Yeah, but isn’t it still just all about clothes?
Yes. And no.
It can sometimes take an exhibition like this, spanning a good stretch of time, to see how fashion (and ordinary clothing) evolved – and how that evolution was driven by a variety forces – access to exotic fabrics, for example.
In the earliest years of British Australia, whale-boned, buttoned-up fashion was entirely imported, and remained so until fabric and skilled tailors and dressmakers arrived. From that point onwards, local influences of all kinds helped shape Australian fashion design.
This was clearly seen in the post WWII fashions where rationing made luxurious fabrics, buttons and even colours very difficult to obtain.

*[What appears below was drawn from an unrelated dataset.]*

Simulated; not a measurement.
{"formula": "Mn3Al9Ge", "space_group": "P6_3/mmc", "property": "electric field gradients and quadrupole couplings", "method": {"name": "r²SCAN", "program": "dft", "known_error": "In our tests on 74 crystals, none a known magnet or with a U, 83 quadrupole couplings lay typically 10% from the measured ones, but small ones can be far off, and in four salts with nearly degenerate d orbitals Fe's Mössbauer splittings were mostly 1.6 to 3 times too large."}, "notes": ["The gradients are for atoms at rest. Vzz is the tensor's principal value of largest size. A coupling is the size of eQVzz/h, for the isotope's tabulated quadrupole moment Q (Stone, IAEA, INDC(NDS)-0833, 2021). A site's number counts its element's sites in the structure's order.", "The gradients are those of the magnetic state, whose order, uneven filling of the orbitals or slight distortion can give a site a gradient or an asymmetry that the structure's symmetry forbids. Where it makes a site's atoms differ, the largest is given. An NQR line leaves out the hyperfine field of that order, which would split it.", "The remaining notes are on the crystal's structure and ground state.", "r²SCAN can give a metal moments that are too large, or that the real one lacks, and can choose the wrong order."], "caution": "Some of these results are doubtful; see the notes after them.", "values": {"sites": {"Mn": {"Vzz_1e21_V_per_m2": 1.85, "asymmetry": 0.83, "isotope": "55Mn", "quadrupole_coupling_size_MHz": 14.7, "highest_NQR_line_MHz": 4.0}, "Al1": {"Vzz_1e21_V_per_m2": -3.75, "asymmetry": 0.24, "Vzz_axis": "at right angles to c (towards a neighbouring Mn)", "isotope": "27Al", "quadrupole_coupling_size_MHz": 13.3, "highest_NQR_line_MHz": 3.95}, "Al2": {"Vzz_1e21_V_per_m2": -0.69, "asymmetry": 0.12, "Vzz_axis": "at 40° to its shortest bond (to Mn)", "isotope": "27Al", "quadrupole_coupling_size_MHz": 2.46, "highest_NQR_line_MHz": 0.737}, "Ge": {"Vzz_1e21_V_per_m2": -13.4, "asymmetry": 0.0, "isotope": "73Ge", "quadrupole_coupling_size_MHz": 63.3, "highest_NQR_line_MHz": 10.5}}}, "structure": {"cell": {"a": 7.532, "c": 7.771}, "sites": [["Mn", "6h", 0.1186, 0.2372, 0.25], ["Al", "6h", 0.4587, 0.9174, 0.25], ["Al", "12k", 0.2051, 0.4102, 0.562], ["Ge", "2a", 0, 0, 0]], "relaxed_in": "r²SCAN", "starting_structure": "a guess, made by putting other elements into another crystal's structure, and relaxing or resizing it with learned potentials"}, "ground_state": {"method": "r²SCAN", "program": "dft", "energy_above_hull_meV_per_atom": 33, "magnetic_order": "antiferromagnetic", "kind_of_order_is_decided_in_this_method": false}, "notes_on_the_results": {"notes": ["By Löwdin's projections, Al1's p orbital along the axis of Vzz holds 0.85 electrons, and the two across it 0.69 each on average; Al2's p orbital along the axis of Vzz holds 0.76 electrons, and the two across it 0.70 each on average. These counts move charge from anions to cations, so they compare only between sites with like neighbours, and to about 0.03 electron. In our tests an imbalance of under 0.2 electron followed the gradient poorly.", "At Mn and Ge, a coarser mesh of k-points may change the gradient by up to a quarter, or by 0.04 × 10²¹ V/m² where it is small.", "Where the asymmetry is near 1, Vzz's sign and axis say little.", "The remaining notes are on the crystal's structure and ground state.", "The magnetic order is undecided, since the lowest states are too close to rank with confidence."]}, "run_times": {"this_property": ["r²SCAN single point with electric field gradients, 2 runs (26 atoms, spin-polarised): 42 s (6×6×6 k-mesh) and 52 s (7×7×7 k-mesh) on 16 vCPUs (AMD EPYC).", "r²SCAN single point (26 atoms, 7×7×7 k-mesh, spin-polarised): 59 s on 16 vCPUs (AMD EPYC).", "Together these used 41 vCPU-minutes."]}}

So designers set out to learn about local dyes, feathers and alternative sources of fabric – and made these new things fashionable. History not only shapes fashion, but is in turn reflected in it.
The People of Australian Fashion
But clothes don’t make themselves. They are designed, crafted and produced by people, and there are some fascinating stories which become important context for this exhibition.
Take Mrs Kate Eeles, for example. Dressmaking and tailoring were very much divided between the sexes in the eighteenth century. This provided one of the few opportunities for women to own and manage their own businesses – and Mrs Eeles was one of those who excelled. Arriving from London in 1882, within a few years she’d moved her business to what became known as the “Paris” end of Collins Street for its substantial collection of fashion houses (some of which are still there).
There are a number of works by Mrs Eeles in the exhibition that demonstrate her artistry and skill. Fellow tenants of hers included legendary artists Tom Roberts and Arthur Streeton – both of whom were influential in developing an Australian painting style.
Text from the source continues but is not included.